Other than that hiccup, the evening seemed to pass by well. However,
the morning of the supper club, I did have the most absurd ‘first world problem’
that sent me into a bit of a fluster in Waitrose. I was picking up some
groceries – one of which was a tin of lychees to make the cocktails (the mere
mention of Waitrose, fluster, lychees and cocktails is already screaming of a
first world problem, I admit). I went back and forth in different sections
trying to locate the damn thing. Was it in world cuisine section, Oriental or canned
fruit and vegetables aisle – who knew? Doing a trolley slalom between the grannies
aimlessly loitering over what tea and biscuit selection to choose from, I soon
gave up, looking miserably at a can of mandarin slices I thought could
substitute. I couldn’t get too upset over the lychees, but it had left me in a
somewhat deflated state. Until I saw the ‘cooks essential ingredients’ section,
where a little bottle of yuzu juice sat waiting for me.

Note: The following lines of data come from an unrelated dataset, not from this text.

{"formula": "FeTl2GeTe4(100) slab", "sg": "I-42m", "case": "8.2 Å thick", "xc": "PBEsol", "highest spin moment of any atom [μ_B]": 3.128}
{"formula": "InGaSeTe", "case": "Pb substituting for Ga in a sheet, 1 in 9", "xc": "HSE06", "highest spin moment of any atom [μ_B]": 0.155}
{"formula": "NiFe3(010) slab", "sg": "Cmmm", "case": "7.8 Å thick", "xc": "PBEsol", "highest spin moment of any atom [μ_B]": 2.792}
{"formula": "Ta3NbO10", "sg": "Amm2", "case": "neutral Ta vacancy (site 3 of 3), 28-atom cell", "xc": "PBEsol", "remark": "doubtful", "highest spin moment of any atom [μ_B]": 1.059}
{"formula": "CoCrS2Br2", "case": "isolated sheet", "xc": "HSE03", "highest spin moment of any atom [μ_B]": 3.059}
{"formula": "Fe4AlGeO8", "sg": "F-43m", "xc": "PBEsol", "highest spin moment of any atom [μ_B]": 3.693, "Fe2AlO4–Fe2GeO4 mixing energy (Fd-3m endmembers as reference) [meV per atom]": -9.492}
{"formula": "Mo2FeRbO8(10-10) slab", "sg": "P-3m1", "case": "14.6 Å thick", "xc": "LDA", "highest spin moment of any atom [μ_B]": 1.214}
{"formula": "FeLaBi2O6", "sg": "R3", "xc": "PBE", "highest spin moment of any atom [μ_B]": 3.937, "BiFeO3–BiLaO3 mixing energy (R3c endmembers as reference) [meV per atom]": 50.33}
{"formula": "ZrTi3VN5", "sg": "I4mm", "xc": "HSE03", "highest spin moment of any atom [μ_B]": 1.409}
{"formula": "L12 Ni3Cu(111) slab", "case": "10.1 Å thick", "xc": "WC", "highest spin moment of any atom [μ_B]": 0.604}
{"formula": "α-Si3N4", "sg": "P31c", "case": "substitutional vanadium impurity at the Si site (site 1 of 2), 1-in-12 replacement", "xc": "PBE", "remark": "doubtful", "highest spin moment of any atom [μ_B]": 0.921}
{"formula": "InVB2O6", "sg": "R-3", "case": "substitutional Ti impurity at the vanadium site, 1-in-4 replacement", "xc": "PBE", "highest spin moment of any atom [μ_B]": 1.994}
{"formula": "ZnMg3CoO5", "sg": "Imm2", "xc": "PBE", "highest spin moment of any atom [μ_B]": 2.554, "CoZn4O5–CoMg4O5 mixing energy (Immm endmembers as reference) [meV per atom]": -5.277}
{"formula": "GeCrTe3", "sg": "R-3", "case": "isolated sheet, 1-layer-thick film", "xc": "LDA", "highest spin moment of any atom [μ_B]": 3.423}
{"formula": "GaS", "case": "substitutional As impurity at the S site in a sheet, 1-in-18 replacement", "xc": "PBE", "highest spin moment of any atom [μ_B]": 0.421}
{"formula": "CrPSe4", "sg": "C2/m", "xc": "rev-vdW-DF2", "highest spin moment of any atom [μ_B]": 2.807}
Computed values

Sr-Sc-In-Ga compound Sr4Sc4InGa3 (space group I4mm)
functional: DFT-HSE06
volume: 29.9 A^3/atom

CuAlCOCl4 (space group P-1), +0.5% uniaxial strain along [100]
functional: r2SCAN+D3(BJ)
remark: without LO-TO splitting
highest optical phonon frequency at Γ: 2166 1/cm

pyrite-type SiN2, -2% [111] uniaxial strain
functional: N12
ε(0): 10.9

Ti6AlGaC2 (space group Fm-3m)
functional: DFT-HSE06
theoretical VBM–CBM gap: 0.00 eV

AgAuGa2Se4 (silver gold gallium selenide) (space group P2/m)
functional: PBEsol+D3
longitudinal sound velocity vl (polycrystalline): 2.054 km s⁻¹
isotropic aggregate VS: 1.040 km s⁻¹
Debye temperature from elastic constants: 115.4 K

CdZn3S3Se (space group R3m)
functional: DFT (LDA)
lowest zone-center optical phonon frequency (negative if imaginary): 42.26 1/cm

Al3P2As (space group P3m1)
functional: r2SCANh
theoretical VBM–CBM gap: 2.18 eV

Ti3AlC (titanium aluminum carbide) (space group Pm-3m), -1.2% equibiaxial strain in (001)
functional: PET-MAD-S 1.6 (machine-learned potential)
remark: without LO-TO splitting
highest optical phonon frequency at Γ: 710 1/cm

Bi2O2Se (space group I4/mmm), uniaxial strain ∥ [100]: +1%, transverse dimensions constant
functional: r2SCAN+D3(BJ)
strain energy: 0.963 meV per atom
uniaxial tensile stress (negative in compression): 1.682 GPa

Ba2Ga4TeSe7 (space group Pm)
functional: DFT-PBEsol
ΔHf: -1.04 eV atom⁻¹

Mn-Co-Ru-Sn compound Mn2CoRu3Sn2 (space group Fmmm)
functional: DFT-PBEsol
magnetic moment per atom: 0.90 μ_B/atom

LiBiH6 (space group P312)
functional: DFT-HSE06
bulk modulus B: 17 GPa

Co2Si (cobalt silicide) (space group Fm-3m), +2% equibiaxial strain in (001)
functional: DFT-PBEsol
magnetic moment per atom: 0.19 μ_B/atom

PtRhAl2 (space group I-4m2)
functional: SevenNet-l3i5 (machine-learned potential)
volume: 14.4 A^3/atom

Sc2InAl2N5 (scandium indium aluminum nitride) (space group I4mm)
functional: HSEsol
theoretical smallest direct gap: 1.810 eV
harmonic mean of the directional hole effective masses: 0.505 m_e

Cu2CdSiSTe2Se (space group Cm), +3.6% shear strain between [100] and [010]
functional: AM05
strain energy: 1.404 meV per atom
shear stress: 0.516 GPa

YTiN (yttrium titanium nitride) (space group P4/nmm)
functional: DFT-PBEsol
lowest zone-center optical phonon frequency (negative if imaginary): 144.2 1/cm

Nb2Pd3 (space group Immm), +3% uniaxial strain along [010], other dimensions held
functional: DFT-PBEsol
lowest zone-center optical phonon frequency (negative if imaginary): 80.31 1/cm

Ti2W2C3 (titanium tungsten carbide) (space group C2/m)
functional: DFT-r2SCAN
remark: without LO-TO splitting
highest optical phonon frequency at Γ: 758 1/cm

Be2STe (space group I-42d)
functional: GAM
C13: 42.04 GPa
C33: 116.3 GPa
C44: 60.57 GPa
isotropic Poisson ratio (VRH): 0.201
longitudinal sound velocity vl (polycrystalline): 5.807 km s⁻¹
isotropic aggregate VS: 3.554 km s⁻¹

Mg3N2 (magnesium nitride) (space group P63/mmc), -1.5% equibiaxial strain in (0001)
functional: DFT-r2SCAN
strain energy: 5.394 meV per atom
average in-plane stress (tensile positive): -4.750 GPa

La4NiPt3Si4 (space group C2), at 0.5 GPa
functional: DFT-r2SCAN
d_max from Pt to its first coordination shell: 2.482 Å
ΔV/V: -0.457 %

K6O2Te (space group P-31m), on the lattice of K6O2Se
functional: SevenNet-l3i5 (machine-learned potential)
lowest zone-center optical phonon frequency (negative if imaginary): 25.16 1/cm

Ba-Sr-Zn-In compound BaSr3Zn4In4 (space group Pm)
functional: PET-OMat-S (machine-learned potential)
volume: 28.1 A^3/atom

{"compound": "(10-10)-oriented CoAuS2 surface", "space_group": "R-3m", "system": "film thickness 5.7 Å", "method": "PBEsol+DMFT", "maximum dynamically screened moment of a d shell in the paramagnetic state [μ_B]": 0.349, "largest instantaneous d-electron local moment [μ_B]": 1.428, "quasiparticle mass enhancement": 1.374}
{"compound": "NiSe", "space_group": "R-3m", "system": "freestanding sheet, 4L", "method": "PBEsol+DMFT", "maximum dynamically screened moment of a d shell in the paramagnetic state [μ_B]": 0.104, "largest instantaneous d-electron local moment [μ_B]": 1.073, "quasiparticle mass enhancement": 1.344}
{"compound": "(100)-oriented PdPtFeV surface", "space_group": "I-4m2", "system": "film thickness 5.6 Å", "method": "PBEsol+DMFT", "maximum dynamically screened moment of a d shell in the paramagnetic state [μ_B]": 2.776, "largest instantaneous d-electron local moment [μ_B]": 3.070}
{"compound": "Sn4Co", "space_group": "Ccce", "method": "PBEsol+DMFT", "maximum dynamically screened moment of a d shell in the paramagnetic state [μ_B]": 0.089, "largest instantaneous d-electron local moment [μ_B]": 1.354, "quasiparticle mass enhancement": 1.143}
First-principles data

When hexagonal La3AuSiS7(10-10) (P6_3, hexagonal) (outermost layer S, subsurface S and La, from the bulk band edges) is calculated with DFT-r2SCAN, the ionization energy is 5.6 eV.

* Rh2O3(II)-type gallium oxide, (100)-oriented surface, 14.7 Å thick film: DFT-PBEsol (remark: doubtful: the cell isn't fully relaxed) E_vac − E_CBM 4.37 eV; vs experiment: Ga2O3 (C2/m): electron affinity 4 eV (single crystal, (100) face, photoemission spectroscopy)
* zinc metagermanate (Pnma), (100)-oriented surface, 7.6 Å thick film: r2SCAN+SOC E_vac − E_CBM 4.76 eV
* CoAsO4 (Imma), (110) surface, 4.0 Å film: DFT-HSE06 E_vac − E_CBM 5.15 eV
* K6AsBi (P-6m2), (11-20) surface, 14.9 Å film: WC E_vac − E_CBM 1.86 eV
* AlGaIn2Se6 (C2/c), (010)-oriented surface, 8.2 Å thick film: DFT-HSE06 E_vac − E_CBM 4.88 eV
* SnSe (I4/m), (100) surface, 11.4 Å film: mBEEF E_vac − E_CBM 3.81 eV; vs experiment: SnSe (orthorhombic (GeS-type, Pnma)): electron affinity 4.03 eV ((100) face, photoemission plus optical absorption)
* Hg4CdSeTe4 (Imm2), (010)-oriented surface, 9.1 Å thick film: HISS E_vac − E_CBM 4.17 eV
* Th2S2SeH2, nanosheet: DFT-PBEsol E_vac − E_CBM 4.57 eV
* InCdPS (R3m), (11-20)-oriented surface, 6.2 Å thick film: DFT-r2SCAN E_vac − E_CBM 4.03 eV
* zinc telluride (P6422), (11-20)-oriented surface, 9.2 Å thick film: DFT-PBEsol E_vac − E_CBM 4.17 eV; vs experiment: ZnTe (F-43m): electron affinity 3.53 eV
* MgBa3Ge2 (Ibam), (010)-oriented surface, 23.0 Å thick film: DFT (LDA) E_vac − E_CBM 2.21 eV
* ZrI2, Br substituting for I (site 1 of 2) in a sheet, 1 in 24: DFT-r2SCAN E_vac − E_CBM 3.79 eV
* MnNiS4, P substituting for S (next to 1 Mn and 2 Ni) in a sheet, 1 in 24: HISS (remark: doubtful) E_vac − E_CBM 5.48 eV
* MoYN3 (C2/c), (001)-oriented surface, 8.6 Å thick film: DFT-HSE06 E_vac − E_CBM 3.94 eV
* AgRbC2 (P4/mmm), (110)-oriented surface, 9.5 Å thick film: DFT-HSE06 E_vac − E_CBM 2.00 eV
* La3NPSb (P21/m), (110) surface, 11.5 Å film: AM05 E_vac − E_CBM 2.48 eV
* TlCaI3, Pb_Tl in a sheet, site fraction 1/6: DFT (LDA) E_vac − E_CBM 3.27 eV
* NiPdF6 (R-3), (11-20)-oriented surface, 12.3 Å thick film: DFT-HSE06 E_vac − E_CBM 7.24 eV
* CsMoO3 (P21/m), (110) surface, 8.0 Å film: DFT (LDA) E_vac − E_CBM 3.02 eV
* TiCdInCl6 (P312), (11-20)-oriented surface, 9.9 Å thick film: DFT-PBEsol E_vac − E_CBM 4.51 eV
* Li2FrAs (Pmmn), (010)-oriented surface, 14.1 Å thick film: DFT-HSE06 E_vac − E_CBM 1.85 eV
* Sn3ZrSe8 (P2/m), nanosheet, 1 monolayer: HSE06+D3 E_vac − E_CBM 5.65 eV
* MgS2 (Pa-3), (001)-oriented surface, 12.1 Å thick film: TM E_vac − E_CBM 2.95 eV
* barium thioaluminate (I422), (100)-oriented surface, 15.3 Å thick film: DFT-PBEsol E_vac − E_CBM 2.69 eV
* As2Se3 (C2/m), sheet, 2 layers: r2SCAN+D3(BJ) E_vac − E_CBM 4.40 eV
* YSI (Pmmn), nanosheet, 1 monolayer: rVV10 E_vac − E_CBM 3.97 eV
* Ga2SSe2 (Cm), (010)-oriented surface, 11.3 Å thick film: DFT-HSE06 E_vac − E_CBM 3.83 eV
* InB2P2As (P3m1), (11-20)-oriented surface, 5.2 Å thick film: r2SCAN+SOC E_vac − E_CBM 4.44 eV
* Cd2BeSeTe2 (Imm2), (010)-oriented surface, 4.3 Å thick film: DFT-r2SCAN E_vac − E_CBM 3.03 eV
* At2Br (C2), nanosheet, N = 3 layers: TASK E_vac − E_CBM 4.88 eV
* scheelite-type strontium tungstate, (101)-oriented surface, 4.9 Å thick film: r2SCAN+SOC E_vac − E_CBM 1.58 eV
* UNa4O5 (I4/m), (001)-oriented surface, 4.6 Å thick film: r2SCAN+D3(BJ) E_vac − E_CBM 1.88 eV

What sort of
supermarket sells yuzu as an ‘essential ingredient’, but fails to offer
lychees? The latter almost seems like a pauper of fruits compared to yuzu, but
there was no time to waste, it was time to get people drunk on special
cocktails.
The silver lining of this fluster was that I now know where
to get yuzu. It’s a beautiful citrus fruit originating from China, however widely
used in Japanese cuisine. The taste is a sharp zing like you get in grapefruit,
but with an ending warm overtone of mandarin and oranges. It’s one of those
tastes which you’ve never had before, yet there's a familiarity about it that leaves you intrigued. If you see this, or ponzu sauce/dressing, in a Japanese
dish – try it out. It’s great for salad dressings, however I was left with half
a bottle after the evening and felt inspired to put my own spin on things.